How to approach this problem

pragyachoudhary1111 · September 29, 2019, 11:16am

please tell the logic to solve this problem

S18ML0016 · September 29, 2019, 12:08pm

K: number of painters
conditions:

Each painter takes 1 unit of time to paint 1 unit of the board.
A board can only be painted by 1 painter at maximum. This indicates that 2 or more painters cannot paint the same board
N: number of boards to be painted

INPUTS:
3
5
1 2 3 4 5

OUTPUT:
5

Explanation :
Initially, there three painters available.
so, the first is assigned the board with a maximum unit of size i.e. 5 in this case (it will take 5 units of time)
the second painter is assigned to paint the second max. sized board i.e. 4 unit sized board (4 unit of time)
the third, which is the last painter is given 3 unit sized board to paint. (he will take 3 units of time)

After 3 unit of time:
the third painter is free.
so, now he is assigned the 2 unit sized board to paint. (it will 2 unit of time)
so, the total unit of time for which the third painter was busy painting(till now)=3+2=5;

After 4 unit of time:
the second painter is free.
so, now he is assigned the 1 unit sized board to paint. (it will 1 unit of time)
so, the total unit of time for which the second painter was busy painting(till now)=4+1=5;

After 5 unit of time:
All three painters are free. But, there is no board left to paint.
so, minimum time required to paint all boards are 5 unit

I hope this would help you better understand the problem.

APPROACH:
We know that the invariant of binary search has two main parts:

the target value would always be in the searching range.
the searching range will decrease in each loop so that the termination can be reached.

We also know that the values in this range must be in sorted order. Here our target value is the maximum sum of a contiguous section in the optimal allocation of boards. Now how can we apply the binary search for this? We can fix the possible low to high range for the target value and narrow down our search to get the optimal allocation.

We can see that the highest possible value in this range is the sum of all the elements in the array and this happens when we allot 1 painter all the sections of the board. The lowest possible value of this range is the maximum value of the array max, as in this allocation, we can allot max to one painter and divide the other sections such that the cost of them is less than or equal to the max and as close as possible to the max. Now if we consider we use x painters in the above scenarios, it is obvious that as the value in the range increases, the value of x decreases and vice-versa. From this, we can find the target value when x=k and use a helper function to find x, the minimum number of painters required when the maximum length of section a painter can paint is given.

Hope, this would help.

Exercise requirements
According to the forum thread on painting boards, what is the highest possible value in the range used for the binary search?

Given data
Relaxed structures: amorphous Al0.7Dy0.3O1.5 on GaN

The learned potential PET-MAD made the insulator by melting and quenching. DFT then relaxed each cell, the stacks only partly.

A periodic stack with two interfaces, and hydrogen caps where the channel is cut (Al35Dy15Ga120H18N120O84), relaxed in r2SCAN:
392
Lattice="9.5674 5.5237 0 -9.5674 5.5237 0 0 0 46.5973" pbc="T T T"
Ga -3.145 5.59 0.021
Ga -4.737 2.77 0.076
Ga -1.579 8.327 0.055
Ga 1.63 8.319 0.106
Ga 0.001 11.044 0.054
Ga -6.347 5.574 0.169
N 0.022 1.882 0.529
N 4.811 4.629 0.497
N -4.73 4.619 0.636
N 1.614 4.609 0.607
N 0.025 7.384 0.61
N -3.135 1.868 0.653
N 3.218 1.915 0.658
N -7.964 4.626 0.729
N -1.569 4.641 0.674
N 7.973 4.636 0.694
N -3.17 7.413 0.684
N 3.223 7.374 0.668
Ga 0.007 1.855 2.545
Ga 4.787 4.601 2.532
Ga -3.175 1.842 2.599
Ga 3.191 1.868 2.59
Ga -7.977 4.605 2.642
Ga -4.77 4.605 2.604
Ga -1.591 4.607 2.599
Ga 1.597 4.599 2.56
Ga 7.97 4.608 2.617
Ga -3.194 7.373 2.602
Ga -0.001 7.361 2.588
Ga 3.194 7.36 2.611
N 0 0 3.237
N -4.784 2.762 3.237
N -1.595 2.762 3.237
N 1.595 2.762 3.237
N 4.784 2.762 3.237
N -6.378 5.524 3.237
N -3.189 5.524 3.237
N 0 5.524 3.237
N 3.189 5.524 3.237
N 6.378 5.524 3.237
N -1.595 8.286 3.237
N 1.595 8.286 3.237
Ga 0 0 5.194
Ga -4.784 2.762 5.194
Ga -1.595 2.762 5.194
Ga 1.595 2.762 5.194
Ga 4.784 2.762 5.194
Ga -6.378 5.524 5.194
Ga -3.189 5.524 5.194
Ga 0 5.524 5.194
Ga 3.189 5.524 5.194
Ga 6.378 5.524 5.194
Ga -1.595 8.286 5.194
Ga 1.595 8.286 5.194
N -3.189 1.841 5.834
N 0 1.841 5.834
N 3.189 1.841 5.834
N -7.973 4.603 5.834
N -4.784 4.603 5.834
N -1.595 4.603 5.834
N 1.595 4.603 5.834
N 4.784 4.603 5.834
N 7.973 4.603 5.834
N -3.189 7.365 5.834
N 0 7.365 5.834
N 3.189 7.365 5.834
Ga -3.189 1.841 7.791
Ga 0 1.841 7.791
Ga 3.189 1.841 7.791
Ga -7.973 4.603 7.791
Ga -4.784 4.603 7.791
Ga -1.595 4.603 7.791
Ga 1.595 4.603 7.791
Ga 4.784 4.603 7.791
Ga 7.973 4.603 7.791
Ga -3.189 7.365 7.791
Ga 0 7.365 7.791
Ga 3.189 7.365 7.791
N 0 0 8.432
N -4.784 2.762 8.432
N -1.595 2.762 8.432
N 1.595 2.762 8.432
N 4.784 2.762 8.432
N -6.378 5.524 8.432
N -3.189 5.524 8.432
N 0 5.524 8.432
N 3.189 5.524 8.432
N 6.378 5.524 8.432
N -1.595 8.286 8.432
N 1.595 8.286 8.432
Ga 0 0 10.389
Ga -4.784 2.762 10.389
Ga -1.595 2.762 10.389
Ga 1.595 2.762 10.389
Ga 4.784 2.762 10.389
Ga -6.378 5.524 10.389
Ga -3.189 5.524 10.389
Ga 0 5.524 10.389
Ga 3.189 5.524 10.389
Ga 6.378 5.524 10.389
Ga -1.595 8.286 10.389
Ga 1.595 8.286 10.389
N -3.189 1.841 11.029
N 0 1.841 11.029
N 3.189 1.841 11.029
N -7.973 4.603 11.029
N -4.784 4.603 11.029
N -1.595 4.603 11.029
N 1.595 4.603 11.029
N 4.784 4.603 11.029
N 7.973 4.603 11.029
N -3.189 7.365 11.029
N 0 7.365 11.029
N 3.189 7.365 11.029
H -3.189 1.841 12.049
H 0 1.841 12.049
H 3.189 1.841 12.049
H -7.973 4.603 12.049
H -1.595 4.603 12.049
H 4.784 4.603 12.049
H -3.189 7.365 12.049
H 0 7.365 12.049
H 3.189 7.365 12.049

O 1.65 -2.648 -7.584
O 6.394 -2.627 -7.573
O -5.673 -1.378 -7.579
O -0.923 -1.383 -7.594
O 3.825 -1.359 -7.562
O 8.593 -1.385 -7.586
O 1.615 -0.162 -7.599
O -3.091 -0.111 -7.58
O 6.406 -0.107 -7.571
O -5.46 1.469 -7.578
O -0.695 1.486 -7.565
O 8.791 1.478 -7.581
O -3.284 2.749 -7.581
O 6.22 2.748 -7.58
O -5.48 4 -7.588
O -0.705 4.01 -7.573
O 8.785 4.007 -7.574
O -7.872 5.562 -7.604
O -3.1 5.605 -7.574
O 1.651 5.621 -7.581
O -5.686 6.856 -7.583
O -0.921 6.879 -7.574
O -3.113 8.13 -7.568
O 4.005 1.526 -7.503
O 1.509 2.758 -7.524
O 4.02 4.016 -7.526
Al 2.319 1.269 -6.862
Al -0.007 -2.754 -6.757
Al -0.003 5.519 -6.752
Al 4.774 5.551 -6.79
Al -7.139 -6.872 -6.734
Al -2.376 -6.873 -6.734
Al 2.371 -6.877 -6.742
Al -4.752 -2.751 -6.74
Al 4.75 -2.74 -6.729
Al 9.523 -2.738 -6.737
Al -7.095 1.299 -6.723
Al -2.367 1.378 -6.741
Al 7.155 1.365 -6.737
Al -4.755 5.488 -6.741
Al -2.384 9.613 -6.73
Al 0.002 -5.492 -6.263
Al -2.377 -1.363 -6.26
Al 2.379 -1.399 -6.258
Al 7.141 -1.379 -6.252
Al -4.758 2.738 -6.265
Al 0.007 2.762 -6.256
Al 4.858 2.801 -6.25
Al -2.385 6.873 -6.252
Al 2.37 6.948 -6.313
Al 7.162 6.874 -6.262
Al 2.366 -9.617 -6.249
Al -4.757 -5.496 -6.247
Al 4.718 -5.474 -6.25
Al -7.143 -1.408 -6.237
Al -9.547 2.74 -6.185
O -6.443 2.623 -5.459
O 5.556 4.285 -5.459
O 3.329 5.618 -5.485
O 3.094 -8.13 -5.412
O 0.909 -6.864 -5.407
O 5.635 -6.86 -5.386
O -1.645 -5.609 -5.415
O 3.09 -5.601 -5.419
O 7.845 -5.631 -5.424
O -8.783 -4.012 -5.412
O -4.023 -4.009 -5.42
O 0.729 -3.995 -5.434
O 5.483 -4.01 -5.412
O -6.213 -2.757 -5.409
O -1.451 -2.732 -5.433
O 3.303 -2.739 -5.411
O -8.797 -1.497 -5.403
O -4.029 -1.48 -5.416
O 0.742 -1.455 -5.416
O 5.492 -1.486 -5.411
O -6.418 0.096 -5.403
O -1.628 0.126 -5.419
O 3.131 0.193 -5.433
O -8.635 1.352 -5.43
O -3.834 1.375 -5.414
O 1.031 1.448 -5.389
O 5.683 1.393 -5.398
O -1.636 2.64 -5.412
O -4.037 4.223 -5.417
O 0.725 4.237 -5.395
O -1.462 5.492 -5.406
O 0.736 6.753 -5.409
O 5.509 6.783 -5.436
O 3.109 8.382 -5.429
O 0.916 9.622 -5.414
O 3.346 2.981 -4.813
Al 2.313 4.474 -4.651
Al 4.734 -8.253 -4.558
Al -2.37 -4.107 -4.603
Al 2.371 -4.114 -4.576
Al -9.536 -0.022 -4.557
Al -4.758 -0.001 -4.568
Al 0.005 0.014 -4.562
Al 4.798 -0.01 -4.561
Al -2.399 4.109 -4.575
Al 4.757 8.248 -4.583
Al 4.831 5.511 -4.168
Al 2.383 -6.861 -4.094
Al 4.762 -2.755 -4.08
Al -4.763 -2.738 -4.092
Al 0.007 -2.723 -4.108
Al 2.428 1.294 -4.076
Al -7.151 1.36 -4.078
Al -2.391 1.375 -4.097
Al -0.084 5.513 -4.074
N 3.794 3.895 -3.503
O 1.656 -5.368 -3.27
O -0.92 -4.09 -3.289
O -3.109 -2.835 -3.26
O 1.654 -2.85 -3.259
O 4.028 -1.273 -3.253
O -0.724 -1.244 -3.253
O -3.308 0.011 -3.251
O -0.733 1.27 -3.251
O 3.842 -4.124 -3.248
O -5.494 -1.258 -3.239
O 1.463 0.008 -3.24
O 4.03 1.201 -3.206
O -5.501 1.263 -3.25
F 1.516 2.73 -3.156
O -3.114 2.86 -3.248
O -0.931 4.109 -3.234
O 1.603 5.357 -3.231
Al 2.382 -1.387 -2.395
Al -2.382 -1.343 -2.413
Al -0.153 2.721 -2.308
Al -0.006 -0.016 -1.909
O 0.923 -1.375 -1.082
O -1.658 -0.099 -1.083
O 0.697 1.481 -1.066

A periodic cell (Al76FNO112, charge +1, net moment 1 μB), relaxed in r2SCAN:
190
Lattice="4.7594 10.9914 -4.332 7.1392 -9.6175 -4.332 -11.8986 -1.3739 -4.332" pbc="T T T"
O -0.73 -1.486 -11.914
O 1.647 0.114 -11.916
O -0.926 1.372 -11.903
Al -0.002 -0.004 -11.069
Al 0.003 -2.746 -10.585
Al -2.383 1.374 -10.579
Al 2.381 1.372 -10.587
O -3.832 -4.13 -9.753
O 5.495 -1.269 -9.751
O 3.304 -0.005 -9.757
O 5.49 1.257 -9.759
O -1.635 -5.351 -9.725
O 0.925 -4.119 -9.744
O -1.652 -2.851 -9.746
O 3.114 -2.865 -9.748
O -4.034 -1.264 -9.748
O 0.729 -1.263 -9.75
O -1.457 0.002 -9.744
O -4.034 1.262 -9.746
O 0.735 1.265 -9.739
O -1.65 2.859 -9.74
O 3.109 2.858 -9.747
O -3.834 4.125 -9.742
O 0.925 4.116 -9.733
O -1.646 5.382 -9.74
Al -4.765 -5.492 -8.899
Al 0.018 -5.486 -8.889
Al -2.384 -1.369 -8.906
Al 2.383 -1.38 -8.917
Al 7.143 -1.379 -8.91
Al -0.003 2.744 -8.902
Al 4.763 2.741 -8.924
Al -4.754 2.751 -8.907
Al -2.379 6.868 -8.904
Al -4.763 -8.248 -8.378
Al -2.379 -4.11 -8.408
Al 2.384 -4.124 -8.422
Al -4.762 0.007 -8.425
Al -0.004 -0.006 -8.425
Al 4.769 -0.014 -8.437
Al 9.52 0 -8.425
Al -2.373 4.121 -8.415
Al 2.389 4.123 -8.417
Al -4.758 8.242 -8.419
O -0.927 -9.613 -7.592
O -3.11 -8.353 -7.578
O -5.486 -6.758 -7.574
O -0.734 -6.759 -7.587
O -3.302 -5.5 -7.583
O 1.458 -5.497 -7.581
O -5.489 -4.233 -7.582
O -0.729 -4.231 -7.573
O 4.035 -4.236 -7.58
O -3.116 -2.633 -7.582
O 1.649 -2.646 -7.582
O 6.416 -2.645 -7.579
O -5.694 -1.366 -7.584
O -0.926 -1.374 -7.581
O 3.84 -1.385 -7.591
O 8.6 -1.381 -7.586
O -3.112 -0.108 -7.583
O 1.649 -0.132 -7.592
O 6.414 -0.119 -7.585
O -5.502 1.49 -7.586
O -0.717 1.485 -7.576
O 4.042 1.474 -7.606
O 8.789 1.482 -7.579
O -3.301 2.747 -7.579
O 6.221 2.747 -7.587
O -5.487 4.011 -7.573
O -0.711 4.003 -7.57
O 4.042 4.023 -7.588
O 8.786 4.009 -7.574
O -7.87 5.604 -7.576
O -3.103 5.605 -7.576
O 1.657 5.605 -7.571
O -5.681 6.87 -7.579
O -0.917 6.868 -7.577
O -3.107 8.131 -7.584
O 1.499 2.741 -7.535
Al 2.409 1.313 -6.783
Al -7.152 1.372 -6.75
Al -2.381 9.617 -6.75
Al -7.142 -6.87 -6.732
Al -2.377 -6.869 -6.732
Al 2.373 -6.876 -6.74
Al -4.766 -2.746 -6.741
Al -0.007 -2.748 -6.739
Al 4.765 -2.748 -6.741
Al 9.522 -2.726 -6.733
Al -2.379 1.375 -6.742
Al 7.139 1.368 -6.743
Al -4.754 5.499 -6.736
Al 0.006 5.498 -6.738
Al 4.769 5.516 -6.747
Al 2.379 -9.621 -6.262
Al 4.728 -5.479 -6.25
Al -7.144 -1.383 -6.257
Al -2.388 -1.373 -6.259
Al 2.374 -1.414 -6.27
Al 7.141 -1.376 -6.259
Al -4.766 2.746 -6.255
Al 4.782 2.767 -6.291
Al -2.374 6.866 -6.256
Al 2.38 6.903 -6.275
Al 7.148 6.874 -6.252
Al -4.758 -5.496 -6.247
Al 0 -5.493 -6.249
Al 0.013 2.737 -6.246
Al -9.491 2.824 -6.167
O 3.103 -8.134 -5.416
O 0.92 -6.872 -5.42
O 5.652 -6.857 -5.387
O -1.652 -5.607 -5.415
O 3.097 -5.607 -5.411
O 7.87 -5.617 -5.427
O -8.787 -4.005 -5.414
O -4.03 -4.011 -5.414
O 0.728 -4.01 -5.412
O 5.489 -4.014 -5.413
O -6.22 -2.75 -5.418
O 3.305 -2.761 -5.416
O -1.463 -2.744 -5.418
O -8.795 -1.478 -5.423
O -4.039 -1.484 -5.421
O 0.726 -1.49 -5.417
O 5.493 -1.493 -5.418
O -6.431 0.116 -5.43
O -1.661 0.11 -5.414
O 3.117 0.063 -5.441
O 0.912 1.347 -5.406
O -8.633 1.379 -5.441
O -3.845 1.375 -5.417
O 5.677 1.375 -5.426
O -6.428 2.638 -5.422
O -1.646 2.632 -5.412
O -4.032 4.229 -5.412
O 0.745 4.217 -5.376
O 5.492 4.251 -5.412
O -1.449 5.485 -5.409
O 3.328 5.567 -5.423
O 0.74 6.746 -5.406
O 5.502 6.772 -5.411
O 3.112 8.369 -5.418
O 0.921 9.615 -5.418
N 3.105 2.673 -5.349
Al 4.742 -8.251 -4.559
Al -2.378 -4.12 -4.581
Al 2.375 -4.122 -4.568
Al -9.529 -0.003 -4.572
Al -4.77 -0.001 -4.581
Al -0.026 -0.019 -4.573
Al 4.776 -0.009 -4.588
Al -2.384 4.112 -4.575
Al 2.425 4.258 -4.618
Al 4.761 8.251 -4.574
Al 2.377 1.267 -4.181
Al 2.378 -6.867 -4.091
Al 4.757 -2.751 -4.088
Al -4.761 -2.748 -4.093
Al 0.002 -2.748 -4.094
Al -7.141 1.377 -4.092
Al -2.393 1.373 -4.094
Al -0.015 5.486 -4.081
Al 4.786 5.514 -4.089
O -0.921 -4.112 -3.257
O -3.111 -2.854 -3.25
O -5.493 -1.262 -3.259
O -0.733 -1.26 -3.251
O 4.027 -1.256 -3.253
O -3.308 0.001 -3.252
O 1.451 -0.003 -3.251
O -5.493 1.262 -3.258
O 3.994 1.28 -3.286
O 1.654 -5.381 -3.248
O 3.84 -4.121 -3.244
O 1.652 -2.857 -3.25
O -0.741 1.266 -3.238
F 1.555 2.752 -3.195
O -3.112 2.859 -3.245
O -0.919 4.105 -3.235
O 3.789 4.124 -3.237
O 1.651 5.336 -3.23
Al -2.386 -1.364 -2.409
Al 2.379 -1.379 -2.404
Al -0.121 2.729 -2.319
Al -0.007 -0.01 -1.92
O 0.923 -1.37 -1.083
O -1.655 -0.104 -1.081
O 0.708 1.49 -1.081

Output for this task
The sum of all the elements in the array.